## What you will do
The lines wanted run from the first one below through the one with "[etchant] = 1 M) 4.6 | - |". Return them exactly.

## Material supplied
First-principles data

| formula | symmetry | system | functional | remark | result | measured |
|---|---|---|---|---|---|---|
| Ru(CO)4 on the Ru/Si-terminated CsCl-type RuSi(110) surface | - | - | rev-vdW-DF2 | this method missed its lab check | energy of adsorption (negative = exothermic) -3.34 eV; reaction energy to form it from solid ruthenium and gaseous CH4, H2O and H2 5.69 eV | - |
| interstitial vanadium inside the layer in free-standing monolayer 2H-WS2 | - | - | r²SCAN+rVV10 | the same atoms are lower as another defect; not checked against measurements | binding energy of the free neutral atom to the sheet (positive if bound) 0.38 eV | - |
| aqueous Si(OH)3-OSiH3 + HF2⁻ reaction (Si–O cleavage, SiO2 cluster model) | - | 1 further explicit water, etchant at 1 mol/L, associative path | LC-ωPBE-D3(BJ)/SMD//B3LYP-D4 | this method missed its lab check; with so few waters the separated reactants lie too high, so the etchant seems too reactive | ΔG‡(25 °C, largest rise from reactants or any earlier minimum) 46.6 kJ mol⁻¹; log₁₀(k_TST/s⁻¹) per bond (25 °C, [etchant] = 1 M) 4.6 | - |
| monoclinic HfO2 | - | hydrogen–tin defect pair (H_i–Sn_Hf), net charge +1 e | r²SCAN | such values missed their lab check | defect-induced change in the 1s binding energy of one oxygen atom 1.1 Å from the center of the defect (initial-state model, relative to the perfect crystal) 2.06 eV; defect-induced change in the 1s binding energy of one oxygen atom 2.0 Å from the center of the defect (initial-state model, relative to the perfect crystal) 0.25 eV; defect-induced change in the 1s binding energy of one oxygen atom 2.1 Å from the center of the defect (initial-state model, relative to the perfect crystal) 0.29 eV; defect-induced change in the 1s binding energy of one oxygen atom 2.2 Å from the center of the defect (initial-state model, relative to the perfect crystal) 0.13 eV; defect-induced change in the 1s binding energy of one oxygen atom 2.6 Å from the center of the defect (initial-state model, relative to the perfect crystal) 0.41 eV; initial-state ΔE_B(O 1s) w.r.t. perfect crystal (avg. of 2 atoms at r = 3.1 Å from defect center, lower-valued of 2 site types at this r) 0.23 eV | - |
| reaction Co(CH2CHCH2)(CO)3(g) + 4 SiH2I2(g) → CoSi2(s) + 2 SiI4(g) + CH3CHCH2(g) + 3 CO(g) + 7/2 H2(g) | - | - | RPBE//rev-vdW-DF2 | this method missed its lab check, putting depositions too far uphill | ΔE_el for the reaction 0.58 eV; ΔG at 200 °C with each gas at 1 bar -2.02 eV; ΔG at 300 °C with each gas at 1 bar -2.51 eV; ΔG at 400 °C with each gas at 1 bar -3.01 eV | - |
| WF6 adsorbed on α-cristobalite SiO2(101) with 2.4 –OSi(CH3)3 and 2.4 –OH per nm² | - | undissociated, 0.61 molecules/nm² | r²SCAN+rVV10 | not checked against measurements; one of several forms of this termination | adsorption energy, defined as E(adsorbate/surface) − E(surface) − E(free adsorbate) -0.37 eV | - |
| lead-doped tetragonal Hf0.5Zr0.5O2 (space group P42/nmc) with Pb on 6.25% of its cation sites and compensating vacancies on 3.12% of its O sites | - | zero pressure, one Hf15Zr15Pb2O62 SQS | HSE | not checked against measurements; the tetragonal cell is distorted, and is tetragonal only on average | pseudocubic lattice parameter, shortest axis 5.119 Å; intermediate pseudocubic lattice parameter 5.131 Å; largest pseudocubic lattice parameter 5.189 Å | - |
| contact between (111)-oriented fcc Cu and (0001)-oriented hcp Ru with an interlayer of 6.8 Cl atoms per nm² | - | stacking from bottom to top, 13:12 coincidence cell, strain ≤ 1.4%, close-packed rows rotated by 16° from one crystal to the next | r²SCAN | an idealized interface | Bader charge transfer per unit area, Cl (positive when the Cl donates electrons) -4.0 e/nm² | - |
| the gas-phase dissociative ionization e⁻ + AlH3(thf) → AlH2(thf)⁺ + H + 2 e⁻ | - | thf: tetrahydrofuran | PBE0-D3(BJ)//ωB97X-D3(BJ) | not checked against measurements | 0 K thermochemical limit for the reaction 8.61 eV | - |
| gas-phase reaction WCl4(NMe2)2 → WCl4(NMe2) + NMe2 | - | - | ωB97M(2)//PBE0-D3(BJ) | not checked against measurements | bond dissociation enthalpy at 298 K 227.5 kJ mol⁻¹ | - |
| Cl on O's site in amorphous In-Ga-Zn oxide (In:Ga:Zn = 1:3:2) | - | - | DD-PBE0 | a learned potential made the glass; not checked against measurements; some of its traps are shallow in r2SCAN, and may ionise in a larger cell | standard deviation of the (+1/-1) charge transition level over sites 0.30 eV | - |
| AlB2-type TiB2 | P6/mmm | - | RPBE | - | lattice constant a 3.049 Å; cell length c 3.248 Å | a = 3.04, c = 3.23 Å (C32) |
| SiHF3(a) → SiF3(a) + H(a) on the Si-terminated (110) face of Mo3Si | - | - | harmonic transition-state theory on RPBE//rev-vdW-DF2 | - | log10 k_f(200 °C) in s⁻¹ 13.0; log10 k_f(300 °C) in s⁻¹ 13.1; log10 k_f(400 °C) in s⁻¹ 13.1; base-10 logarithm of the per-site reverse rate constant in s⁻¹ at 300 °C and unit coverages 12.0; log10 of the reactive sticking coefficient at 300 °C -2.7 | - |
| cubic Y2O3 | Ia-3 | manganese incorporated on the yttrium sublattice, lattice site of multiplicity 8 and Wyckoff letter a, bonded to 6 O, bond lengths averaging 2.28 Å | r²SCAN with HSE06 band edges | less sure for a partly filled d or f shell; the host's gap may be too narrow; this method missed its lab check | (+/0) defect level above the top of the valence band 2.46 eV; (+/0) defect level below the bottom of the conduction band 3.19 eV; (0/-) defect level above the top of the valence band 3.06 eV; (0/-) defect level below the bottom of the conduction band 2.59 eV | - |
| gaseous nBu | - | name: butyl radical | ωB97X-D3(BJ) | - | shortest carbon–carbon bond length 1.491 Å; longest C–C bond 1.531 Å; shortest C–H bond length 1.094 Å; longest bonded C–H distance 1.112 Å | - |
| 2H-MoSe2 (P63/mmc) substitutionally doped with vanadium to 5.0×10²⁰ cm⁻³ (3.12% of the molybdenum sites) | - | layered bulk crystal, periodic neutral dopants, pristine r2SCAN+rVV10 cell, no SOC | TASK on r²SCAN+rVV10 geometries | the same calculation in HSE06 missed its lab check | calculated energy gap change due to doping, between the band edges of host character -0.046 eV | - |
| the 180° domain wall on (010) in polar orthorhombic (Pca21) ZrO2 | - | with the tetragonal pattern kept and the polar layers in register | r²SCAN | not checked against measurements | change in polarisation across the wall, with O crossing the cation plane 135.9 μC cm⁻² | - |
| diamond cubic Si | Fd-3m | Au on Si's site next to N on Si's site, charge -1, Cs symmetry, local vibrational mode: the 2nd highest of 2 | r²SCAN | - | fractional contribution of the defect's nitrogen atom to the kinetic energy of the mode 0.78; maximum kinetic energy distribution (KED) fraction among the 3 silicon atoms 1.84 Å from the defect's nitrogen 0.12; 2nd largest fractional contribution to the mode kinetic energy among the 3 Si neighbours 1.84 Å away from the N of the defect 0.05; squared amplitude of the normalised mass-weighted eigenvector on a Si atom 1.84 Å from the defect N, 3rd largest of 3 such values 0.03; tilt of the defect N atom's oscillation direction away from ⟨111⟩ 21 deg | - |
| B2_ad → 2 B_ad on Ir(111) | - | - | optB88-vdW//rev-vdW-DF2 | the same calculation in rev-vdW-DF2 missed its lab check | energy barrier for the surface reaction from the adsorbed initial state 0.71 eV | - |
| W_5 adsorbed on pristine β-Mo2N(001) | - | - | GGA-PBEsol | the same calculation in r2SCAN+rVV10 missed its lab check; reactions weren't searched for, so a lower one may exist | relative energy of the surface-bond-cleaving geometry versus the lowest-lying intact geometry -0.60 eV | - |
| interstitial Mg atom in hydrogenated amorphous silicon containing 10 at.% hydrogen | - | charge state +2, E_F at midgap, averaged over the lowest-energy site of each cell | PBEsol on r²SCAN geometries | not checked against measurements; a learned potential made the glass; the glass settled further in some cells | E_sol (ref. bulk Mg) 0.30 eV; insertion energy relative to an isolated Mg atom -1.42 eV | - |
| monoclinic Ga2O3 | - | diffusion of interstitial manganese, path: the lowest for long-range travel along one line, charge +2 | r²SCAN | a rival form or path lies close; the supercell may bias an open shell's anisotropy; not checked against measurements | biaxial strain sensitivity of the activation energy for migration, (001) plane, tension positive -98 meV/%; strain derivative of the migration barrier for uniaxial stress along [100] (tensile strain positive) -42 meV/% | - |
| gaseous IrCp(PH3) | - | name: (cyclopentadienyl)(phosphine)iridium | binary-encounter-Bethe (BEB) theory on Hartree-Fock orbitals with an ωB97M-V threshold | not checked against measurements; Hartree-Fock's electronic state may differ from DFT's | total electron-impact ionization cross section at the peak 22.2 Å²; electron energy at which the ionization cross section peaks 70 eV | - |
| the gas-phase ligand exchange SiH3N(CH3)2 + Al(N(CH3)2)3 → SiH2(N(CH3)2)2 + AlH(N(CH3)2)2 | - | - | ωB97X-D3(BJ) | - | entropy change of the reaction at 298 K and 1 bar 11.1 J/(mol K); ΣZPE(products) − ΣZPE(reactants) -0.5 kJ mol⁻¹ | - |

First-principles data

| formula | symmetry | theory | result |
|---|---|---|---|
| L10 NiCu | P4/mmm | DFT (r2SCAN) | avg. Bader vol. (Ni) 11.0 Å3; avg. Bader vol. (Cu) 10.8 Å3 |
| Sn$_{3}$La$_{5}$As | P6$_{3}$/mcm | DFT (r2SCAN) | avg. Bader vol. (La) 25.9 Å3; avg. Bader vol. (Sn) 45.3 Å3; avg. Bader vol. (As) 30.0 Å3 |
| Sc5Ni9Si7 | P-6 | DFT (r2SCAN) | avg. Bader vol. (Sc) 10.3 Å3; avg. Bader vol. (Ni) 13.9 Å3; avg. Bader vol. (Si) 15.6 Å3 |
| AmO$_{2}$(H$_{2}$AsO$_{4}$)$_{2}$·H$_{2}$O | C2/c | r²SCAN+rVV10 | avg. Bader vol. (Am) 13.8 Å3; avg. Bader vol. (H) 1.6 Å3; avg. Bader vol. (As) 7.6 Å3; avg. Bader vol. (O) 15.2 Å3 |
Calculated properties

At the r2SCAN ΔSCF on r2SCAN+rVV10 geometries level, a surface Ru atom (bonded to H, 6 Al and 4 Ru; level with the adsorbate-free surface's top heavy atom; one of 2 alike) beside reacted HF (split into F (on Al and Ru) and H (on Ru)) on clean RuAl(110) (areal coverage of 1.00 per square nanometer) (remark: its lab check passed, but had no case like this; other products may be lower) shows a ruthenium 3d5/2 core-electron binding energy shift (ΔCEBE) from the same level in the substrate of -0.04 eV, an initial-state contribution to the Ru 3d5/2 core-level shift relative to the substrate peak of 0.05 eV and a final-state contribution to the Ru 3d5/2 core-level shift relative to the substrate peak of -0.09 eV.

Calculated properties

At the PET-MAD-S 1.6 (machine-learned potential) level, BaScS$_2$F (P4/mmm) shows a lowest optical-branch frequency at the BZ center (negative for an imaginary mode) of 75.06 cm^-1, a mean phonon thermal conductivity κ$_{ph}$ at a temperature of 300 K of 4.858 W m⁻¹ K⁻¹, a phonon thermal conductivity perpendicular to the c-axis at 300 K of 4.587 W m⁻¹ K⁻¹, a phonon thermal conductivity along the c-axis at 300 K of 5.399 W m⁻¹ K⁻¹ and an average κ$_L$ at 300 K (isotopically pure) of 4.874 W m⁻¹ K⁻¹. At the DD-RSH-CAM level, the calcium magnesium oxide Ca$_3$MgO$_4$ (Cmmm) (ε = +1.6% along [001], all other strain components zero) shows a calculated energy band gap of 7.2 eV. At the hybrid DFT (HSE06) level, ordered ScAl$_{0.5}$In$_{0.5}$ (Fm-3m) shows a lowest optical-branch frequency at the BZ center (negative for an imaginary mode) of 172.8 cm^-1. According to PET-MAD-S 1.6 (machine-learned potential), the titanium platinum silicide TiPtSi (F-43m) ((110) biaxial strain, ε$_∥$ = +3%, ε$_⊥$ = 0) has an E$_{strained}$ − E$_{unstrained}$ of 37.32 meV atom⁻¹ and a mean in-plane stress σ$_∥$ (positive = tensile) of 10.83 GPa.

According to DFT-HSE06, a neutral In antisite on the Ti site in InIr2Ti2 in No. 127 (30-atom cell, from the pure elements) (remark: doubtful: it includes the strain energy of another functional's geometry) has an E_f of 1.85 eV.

## Result below
First-principles data

| formula | symmetry | system | functional | remark | result | measured |
|---|---|---|---|---|---|---|
| Ru(CO)4 on the Ru/Si-terminated CsCl-type RuSi(110) surface | - | - | rev-vdW-DF2 | this method missed its lab check | energy of adsorption (negative = exothermic) -3.34 eV; reaction energy to form it from solid ruthenium and gaseous CH4, H2O and H2 5.69 eV | - |
| interstitial vanadium inside the layer in free-standing monolayer 2H-WS2 | - | - | r²SCAN+rVV10 | the same atoms are lower as another defect; not checked against measurements | binding energy of the free neutral atom to the sheet (positive if bound) 0.38 eV | - |
| aqueous Si(OH)3-OSiH3 + HF2⁻ reaction (Si–O cleavage, SiO2 cluster model) | - | 1 further explicit water, etchant at 1 mol/L, associative path | LC-ωPBE-D3(BJ)/SMD//B3LYP-D4 | this method missed its lab check; with so few waters the separated reactants lie too high, so the etchant seems too reactive | ΔG‡(25 °C, largest rise from reactants or any earlier minimum) 46.6 kJ mol⁻¹; log₁₀(k_TST/s⁻¹) per bond (25 °C, [etchant] = 1 M) 4.6 | - |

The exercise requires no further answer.